July 25th, 2014
Economists in the housing industry have been keeping an eye on how much rising student debt has affected homeownership rates, especially among millennials - many of which are reaching the traditional age when consumers purchase homes.
While much of the media has focused on how college education expenses are becoming a detriment to the pace of home sales and younger Americans’ ability to switch from renting to owning, some experts are starting to question the extent to which homeownership is waning because of student debt. In some cases, economists are wondering whether there has truly been a noticeable change in recent years or if the data is simply being viewed incorrectly.
CoreLogic Chief Economist Mark Fleming recently published a blog post in which he recounted his experience at an Urban Institute event, where representatives from the Brookings Institution discussed their research on student debt problems in the U.S. He acknowledged that the issues are there. Total student debt has surpassed $1 trillion, income growth is stagnant and more consumers have outstanding education expenses. However, Fleming noted that this does not necessarily point to these problems as the source of declining homeownership rates.

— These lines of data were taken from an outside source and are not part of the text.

free-standing (011) slab of monoclinic (P21/c) HfO₂ with 8 cation layers, 1 × 3 O removed and 1 × 2 N added per 37 Å² of each surface; PBEsol on r²SCAN+rVV10 geometries (remark: not checked against measurements); surface energy per unit area (mean of both faces, relative to the crystal and free NH3 and H2O at 0 K): 3.62 J m⁻²; energy with respect to the bulk monoclinic (P21/c) phase and isolated NH₃ and H₂O molecules at 0 K: 1054.1 meV per cation; ΔE_rxn for the bare film reacting with NH₃ to release H₂O, per 3 O exchanged for 2 N (negative = exothermic): 4.631 eV; absolute electrostatic potential energy difference between the vacuum regions on either side of the slab: 0.00 eV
At the B2GP-PLYP-D3(BJ)//ωB97X-D3(BJ) level, gaseous RuO2F⁺ (triplet, cation of: fluorodioxoruthenium) (remark: the singlet is spin-contaminated, so the true gap may differ much; a ground state's spin is unsure; spin-contaminated) shows an electronic energy of the singlet state with respect to the triplet state of 0.12 eV. According to ωB97M-V with measured sublimation enthalpies and rev-vdW-DF2's formation energy of the solid, the reaction Ir(CH2CHCH2)(CO)3(g) + Al(C2H5)3(g) → IrAl(s) + 5/6 CH3CHCH2(g) + 13/4 C2H4(g) + 3 CO(g) + H2(g) (remark: this method missed its lab check) has a ΔH(298 K) of reaction of 1.31 eV. At the ωB97M-V//ωB97X-D3(BJ) level, SiFBr⁻ formation by electron attachment to gas-phase SiFBrI with loss of a neutral iodine atom (remark: not checked against measurements) shows a reaction threshold energy from thermochemistry at 0 K of 0.27 eV. At the HSE06-D3(BJ)//r2SCAN+rVV10 level, the reaction AsH3(g) + Cl* → AsH2* + HCl(g) (exchange with a surface group; the two bonds swap partners) at a surface Ge atom next to Si on chlorine-covered Si(001) with a (2×1) reconstruction (cell area 2.36 nm²) (remark: its k-points omit Γ, so the gap may be too wide) shows a calculated thin-slab band gap with surface states for the starting surface of 2.29 eV, a vacuum-aligned highest occupied eigenvalue of the initial slab of -6.72 eV, a slab LUMO energy relative to vacuum before the reaction step of -4.42 eV, a calculated thin-slab band gap with surface states for the product surface after any gaseous product has desorbed of 2.29 eV, a vacuum-referenced highest occupied level of the reacted slab once any volatile product has desorbed of -6.58 eV and an E<sub>LUMO</sub> of the reacted slab vs. vacuum (any gas-phase product removed) of -4.29 eV. At the r2SCAN+rVV10//rev-vdW-DF2 level, the reaction HCO* → CH* + O* on Si-terminated NbSi2(10-12) (remark: the same calculation in rev-vdW-DF2 missed its lab check) shows a reaction barrier measured from the adsorbed reactant of 0.34 eV. At the r2SCAN+rVV10 level, the reaction O-H* + Hf(NMe2)4 → O-Hf(NMe2)3* + HNMe2 (first ligand exchange) on monoclinic ZrO<sub>2</sub>(-111) with a bridging hydroxyl coverage of 4.5 OH/nm² (1.33 nm² supercell) shows a ZPE(TS) − ZPE(adsorbed state) of -0.13 eV, a ZPE correction to the apparent activation barrier, measured from the separated reactants of -0.05 eV, a change in the pre-reaction adsorption energy on including ZPE of 0.08 eV and a zero-point vibrational contribution to the energy of reaction, from isolated reactants to isolated products of 0.02 eV. At the HISS level, H_i near the a-HfO<sub>2</sub>/a-Al<sub>2</sub>O<sub>3</sub> interface (4.5 Å from interface 2 in a-HfO<sub>2</sub>, bonded to 1 O for q = +1 and to 2 Hf for q = -1) (remark: one site in one model; not converged with the cell's size; the same calculation in HSE06 missed its lab check) shows a thermodynamic charge-state transition energy (+1/-1) measured from the valence band top of amorphous HfO<sub>2</sub> of 4.01 eV. According to optB88-vdW//rev-vdW-DF2, Al(CH<sub>3</sub>)<sub>2</sub>F/γ-TiAl(110) (Al-terminated) (remark: the same calculation in rev-vdW-DF2 missed its lab check) has an adsorption energy E<sub>ads</sub> (negative = bound) of -1.39 eV and an E<sub>form</sub> using solid Al and CH<sub>4</sub>, HF and H<sub>2</sub> gases as references of -1.73 eV. According to scalar-relativistic ωB97M-V, an isolated pair of neutral Ir and Bi atoms (lowest electronic state found, head-on collision, by centre-of-mass energy) (remark: not checked against measurements) has a distance of closest approach at 300 eV of 1.057 angstrom, a distance of closest approach at 1000 eV of 0.802 angstrom and a distance of closest approach at 3000 eV of 0.602 angstrom. According to r2SCAN+rVV10, one Kr atom in amorphous Si4O5N2 (at one cell's lowest site, centred 3.15 Å from the nearest atom of the undisturbed glass, closest contact Kr to O 3.20 Å) (remark: not checked against measurements; a learned potential made the glass) has an incorporation energy relative to the isolated gas species (negative if bound) of -0.28 eV and a ZPE correction to the solution energy of 0.01 eV. At the PBE0-D3(BJ)//ωB97X-D3(BJ) level, the gas-phase ion-pair formation e⁻ + SiF3(OSiMe3) → SiF3⁻ + OSiMe3⁺ (rearranged) + e⁻ (remark: not checked against measurements) shows a reaction threshold energy from thermochemistry at 0 K of 9.76 eV. According to r2SCAN on r2SCAN+rVV10 geometries, a C atom (bonded to 3 H and N; one of 2 alike) of intact adsorbed 1,3-dimethylimidazol-2-ylidene on amorphous Al<sub>2</sub>O<sub>3</sub> surface at a coverage of 7.2 OH per nm² (θ = 0.90 nm⁻²) (remark: one small patch, and a learned potential made the glass; the surface is metastable, as it has a lower form) has a ground-state Bader charge of C of 0.31 e, a QTAIM charge of C in the presence of the core hole, including the hole's charge of -0.77 e, a number of electrons gained by the adsorbate on core-hole formation from Bader analysis, which overestimates the charge transfer of 0.09 and a range of initial-state C 1s core-level shifts among like atoms (max − min) of 0.19 eV. At the harmonic transition-state theory on RPBE//rev-vdW-DF2 level, the reaction Al(CH3CH(CH2)CH3)(dmap)* → Al(dmap)* + CH3CH(CH2)CH3* on Al-terminated θ-CuAl2(001) (dmap: 1-dimethylamino-2-propoxide) shows a log10(k<sub>1</sub>/s⁻¹), forward step, T = 200 °C of 4.5, a log10(k<sub>1</sub>/s⁻¹), forward step, T = 300 °C of 5.9, a log10(k<sub>1</sub>/s⁻¹), forward step, T = 400 °C of 6.9 and a log10 of the backward rate constant in site⁻¹ s⁻¹ at 300 °C and unit coverages of 6.0. According to RPBE on r2SCAN geometries, a knocked-on arsenic atom in cubic GaAs (F-43m, #216) (primary knock-on atom with 4 bonds to Ga, initial kinetic energy 14.3 eV, directed along [0.75 0.4 1], 54° from head-on with a bonded neighbor, aimed 1.3 Å wide of the As atom 3.8 Å ahead, one 144-atom simulation at 0 K) (remark: not checked against measurements) has a maximum potential energy along the trajectory relative to the perfect crystal of 11.01 eV. According to ωB97M-V//ωB97X-D3(BJ), the gas-phase protolysis MnCp2 + N2H4 → Mn(NH2NH)Cp + CpH (remark: this method missed its lab check on activation energies; the saddle lies below the separated products; a ground state's spin is unsure) has an activation enthalpy at 298 K (from separated reactants, sextet path) of 71.5 kJ/mol. According to PBE0-D3(BJ)//ωB97X-D3(BJ), gaseous AlCl3(OH2) (name: aquatrichloroaluminium) (remark: not checked against measurements) has an ionisation energy (vertical) of 10.70 eV, an ionization energy (adiabatic) of 10.20 eV, a vertical first electron affinity of 0.30 eV, an adiabatic electron affinity for forming the anion as weakly bound fragments of 0.85 eV and a vertical electron detachment energy of the weakly bound anionic fragment complex of 5.93 eV. At the RPBE level, a single Co adatom on one layer of pseudomorphic W on Ru(0001) (remark: not checked against measurements; functionals disagree on its spin; the added element's arrangement is assumed) shows an adatom migration barrier for hopping in the most favourable direction of 0.195 eV. At the RPBE//r2SCAN+rVV10 level, the removal of one surface atom as H2O(g) on initially bare rutile TiO2(110), after adsorbing 3.5 HCl per nm² (1.15 nm² cell) (remark: not checked against measurements; a rebuilt layer, which a real surface needn't reach; an upper bound; sensitive to the slab's thickness) shows an energy required for removal at the least strongly held site found, any ligands being taken from the surface of 0.58 eV. According to r²SCAN, interstitial Cl (Cl<sub>i</sub>) in bixbyite In<sub>2</sub>O<sub>3</sub> (Ia-3, #206) has a Q<sub>Bader</sub>(Cl), q = +3 of 0.73 e, a Q<sub>Bader</sub>(Cl), q = +1 of 0.12 e, a Q<sub>Bader</sub>(Cl), q = 0 of -0.48 e and a Q<sub>Bader</sub>(Cl), q = -1 of -0.63 e. At the r²SCAN level, the O self-interstitial (O<sub>i</sub>) in low quartz (SiO<sub>2</sub>) (total magnetic moment 0 μB for q = 0 and 1 μB for q = -1) (remark: a lower electronic state was found; such values missed their lab check) shows a ΔE<sub>rel</sub> at q = 0, initial geometry q = -1 of 2.85 eV, a dimensionless Huang–Rhys coupling constant S for the defect relaxing in charge state 0 from its charge -1 geometry of 79, an effective phonon energy at charge 0, 0/-1 configuration coordinate of 33 meV and an effective phonon energy at charge -1, 0/-1 configuration coordinate of 50 meV. According to HSE06, V_O + S near the interface of a-Al<sub>2</sub>O<sub>3</sub> on a-InGaZnO<sub>4</sub> (in the amorphous Al<sub>2</sub>O<sub>3</sub>, 0.6 Å away from interface 1) (remark: one site in one model; its depth differs with its charge) has a net spin moment, q = +4 of 0.00 μ_B, a d(S–O), shortest bond of the S atom, q = +4 of 1.522 angstrom and a net atomic charge on the S atom from IAO population analysis, charge state +4 of 1.04 e. According to rev-vdW-DF2, gaseous ZrBr4 (from the crystal with space group Pa-3, 8 formula units per primitive cell, hypothetical packing copied from the Ti analogue) has a magnitude of the molecular dipole of 0.00 D, a lowest harmonic frequency ω<sub>min</sub> of 59 cm⁻¹ and an average zirconium–bromine bond length of 2.476 angstrom. At the HSE06 level, Sb on Ga's site in wurtzite GaN (P63mc) (net spin 0 μB at charge +2 and 1 μB at charge +1) shows a generalized coordinate change ΔQ, charge states +2/+1 of 1.57 amu^½ Å and a largest atom displacement on changing charge state, +2/+1 of 0.15 angstrom. According to r2SCAN+rVV10//rev-vdW-DF2, NiCl on Al/Ni-terminated NiAl(110) (remark: the same calculation in rev-vdW-DF2 missed its lab check) has a formation energy relative to Ni(s), HCl(g) and H<sub>2</sub>(g) of -0.39 eV. At the r²SCAN level, P on Ge's site at the 30° Shockley partial in Ge (Fd-3m) (Burgers vector 1/6⟨112⟩, line along ⟨110⟩, glide plane (111), core structure: glide set, with its core atoms paired along the line, one defect per 16.1 Å of line) (remark: this method missed its lab check in Si) shows a dislocation binding energy for a Fermi level 0.09 eV above the valence band maximum, positive if attractive of 0.28 eV and a dislocation binding energy for a Fermi level 0.23 eV above the valence band maximum, positive if attractive of 0.28 eV. At the HSE06 level, F_O in low-density a-InGaZnO<sub>4</sub> (5.24 g/cm³) (on a fourfold-coordinated O site with Ga (1.86, 1.90 Å) and Zn (2.03, 2.27 Å) neighbors in the defect-free host) (remark: a learned potential made the glass; not checked against measurements; one site in one model; the ion has left its site, so it's more like an interstitial near a neutral vacancy) shows a (+/−) charge transition level below the CBM of -0.35 eV. At the r2SCAN+rVV10 level, a short-circuited CoSi<sub>2</sub>(111)/AlN(0001)/CoSi<sub>2</sub>(111) capacitor with a wurtzite film and Si-terminated electrodes (monodomain film of 8 cation layers, CoSi<sub>2</sub> in the fluorite structure strained to match it, abrupt interfaces) (remark: this method missed its lab check; an electrode reconstructed; includes any change in the interface's bonding) shows a change in the interfacial barrier E<sub>C</sub> − E<sub>F</sub> on ferroelectric switching (P away from minus toward the electrode) of -0.47 eV, an electron barrier change ΔΦ<sub>n</sub> upon switching, scaled to the thick-film limit (polarization away from the electrode minus toward it) of -0.47 eV and an effective screening length of the metal–ferroelectric interface of -0.015 angstrom. According to DD-RSH-CAM, interstitial Al in Dy2O3 (Ia-3) (remark: a lower state may be missing; this method missed its lab check) has a highest thermodynamically stable charge state of 3 e and a lowest stable charge state of -1 e. According to r2SCAN+rVV10, the etch step (*Si)GeF3 + HF(g) → *SiH + GeF4(g) (HF breaking the last Ge-Si back bond) on Si(111) surface with each topmost Si atom bonded to one H atom (cell area 1.15 nm²) (remark: this method missed its lab check on barriers; a lower path may exist) has an E<sub>a</sub> (from the adsorbed state) of 1.99 eV, a saddle-point energy relative to the separated-reactant asymptote of 1.64 eV and a reverse barrier height measured from the adsorbed product state of 1.48 eV. According to HSE06 on r2SCAN geometries, an O atom (bonded to 1 In and 2 Ga; 2.88 Å from the defect) at interstitial H (charge +1; as a hydroxyl; nearest metals Ga at 2.4 Å, Ga at 2.4 Å, In at 2.9 Å, In at 3.1 Å and Ga at 3.1 Å) in amorphous indium gallium zinc oxide with an atomic ratio of In:Ga:Zn = 2:2:1 (remark: such values missed their lab check; a learned potential made the glass) has a NQCC C_Q for ¹⁷O of 6.50 MHz. At the HSE06 level, the vacancy-H pair (V<sub>C</sub>–H<sub>i</sub>) in zincblende SiC (3C polytype, charge 0, spin 1/2, about C2v symmetry, nucleus: C with 4 Si at 1.88 to 1.89 Å, 4.7 Å from the atom with the most spin, mean of 2 alike) shows a ¹³C Fermi contact term a of 7.94 MHz, a ¹³C anisotropic hyperfine parameter b (A∥ = a + 2b) of 1.23 MHz, an atomic spin population (Voronoi partitioning) of 0.012 electrons, a N<sub>s</sub>↑ − N<sub>s</sub>↓ in the atom's PAW sphere of 0.001 electrons and an integrated p spin density inside the atomic PAW sphere of 0.006 electrons. According to GGA-PBEsol, rock salt ZnO with Mg on 16.7% of the cation sites (stress-free, one quasi-random Zn40Mg8O48 cell) (remark: not checked against measurements) has a cell parameter a of 4.256 angstrom.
First-principles data

* AgI [P63mc]: r2SCAN+rVV10 density 6.13 g/cm3, decomposition energy (negative if stable) -96 meV/atom, E_coh 2.58 eV/atom [lab value: AgI (cubic): density 5.683 g/cm³ (303 K); AgI (phase not stated): cohesive energy 109 kcal/mol (four-coordinate structure)]
* GaHg2CuS4 [I-4]: r2SCANh computed smallest direct gap 0.83 eV, density 6.29 g/cm3, decomposition energy (negative if stable) 17 meV/atom
* NiLiO2 [C2/m]: r2SCAN+U (remark: the magnetic order is undecided) net magnetic moment μ 0.00 Bohr magnetons per atom
* Al2GaN3 [Cmc21], temperature: 600, bands: hse06, carriers: holes, doping: 19: phonons at Γ and the response to a field (r2SCAN) relative permittivity εr (static, AMSET input) 8.7, effective polar optical phonon energy ħω_po 102 meV
* GaZnAsS(11-20) [R3m]: r2SCAN+rVV10 surface energy per unit area 0.74 J/m^2
* wurtzite-derived Mg2SbN3 [Cmc21]: r2SCAN+rVV10 shear elastic modulus 64 GPa, modulus of elasticity in tension 164 GPa
* La5Bi2O12 [C2/m]: Meep, on r2SCAN contrast for dense lines and spaces on the mask 100 %, mask ΔBF between two pitches 13.4 nm
* Sn2Te3 [P-3m1]: DFT (r2SCAN) r2SCAN logarithmically averaged phonon energy ħω_log 6.9 meV, λL (clean limit, r2SCAN) 70 nm, coherence length ξ of the defect-free superconductor calculated with the r2SCAN functional 216 nm, r2SCAN superconducting gap anisotropy on the Fermi surface 46 %, electron–phonon coupling constant times mean square phonon energy in r2SCAN 54 meV²
* KYTe2O6 [Pnma]: DFT (r2SCAN) atomic volume 17.6 Å3/atom [lab value: volume 17.39 Å³/atom (298 K, diffraction)]
* Sn2RbSb2 [C2/m]: r2SCAN+rVV10, for the best-conducting or the mean polarisation (remark: above a zero of ε1 at 0.85 eV that is too damped to count) first plasmon energy Ep (best-conducting or mean polarisation) 11.56 eV
* BaSe3 [P-421m]: a calculation of effective masses (r2SCAN on HSE06's structure, without spin-orbit coupling) electron density-of-states effective mass 0.85 mₑ, hole density-of-states effective mass 3.36 mₑ, mean hole effective mass mh* 2.09 mₑ, smallest vertical gap to the next band up among states near the conduction band edge 0.04 eV, electron effective mass in the lightest direction 0.49 mₑ, effective electron mass mn* in the direction of largest mass 0.85 mₑ
* AlCoFe2 [Immm]: r2SCAN, for the best-conducting or the mean polarisation (remark: above a zero of ε1 at 2.19 eV that is too damped to count) first plasmon energy Ep (best-conducting or mean polarisation) 17.75 eV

First-principles data

Compound  System  Method  Remark  Result
the reaction Ru(cymene)(chd)* → Ru(cymene)* + chd* on Ru(10-15)  chd: 1,3-cyclohexadiene, cymene: p-cymene  harmonic transition-state theory on RPBE//rev-vdW-DF2  -  log10 of the forward rate constant in s⁻¹ at 200 °C 10.9; log10 of the forward rate constant in s⁻¹ at 300 °C 11.4; log10 of the forward rate constant in s⁻¹ at 400 °C 11.7; log10 of the reverse rate constant in s⁻¹ at 300 °C, per site at unit coverages 2.7; log10 of the reactive uptake coefficient per gas-surface collision at T = 300 °C 0.0
surface reaction NH<sub>2</sub>N_ads → NH<sub>2</sub>_ads + N_ads on single-crystal Mo(111)  -  harmonic transition-state theory on optB88-vdW//rev-vdW-DF2  the same calculation in rev-vdW-DF2 missed its lab check on barriers  log10 of the forward rate constant in s⁻¹ at 200 °C 11.1; log10 of the forward rate constant in s⁻¹ at 300 °C 11.5; log10 of the forward rate constant in s⁻¹ at 400 °C 11.8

Are millennials making the effort?
Student loan repayments as a percentage of income have remained relatively static since the 90s, and college graduates during that time found a way to become homeowners despite their debt. Additionally, studies show that individuals with degrees have higher incomes on average, suggesting that degree holders are able to afford their expenses.
“Which begs the question, if young people in the 1990s found a way to buy a home at the same time as having student loans, then why wouldn’t young people today, with the same relative burden, be able to do the same?” Fleming asked.
The one instance where student debt has been shown to have some effect on homeownership is when the debt holders do not obtain their degrees. However, it is not hard to understand this outcome, as these individuals have similar financial obligations as their classmates who finished school, but likely less income.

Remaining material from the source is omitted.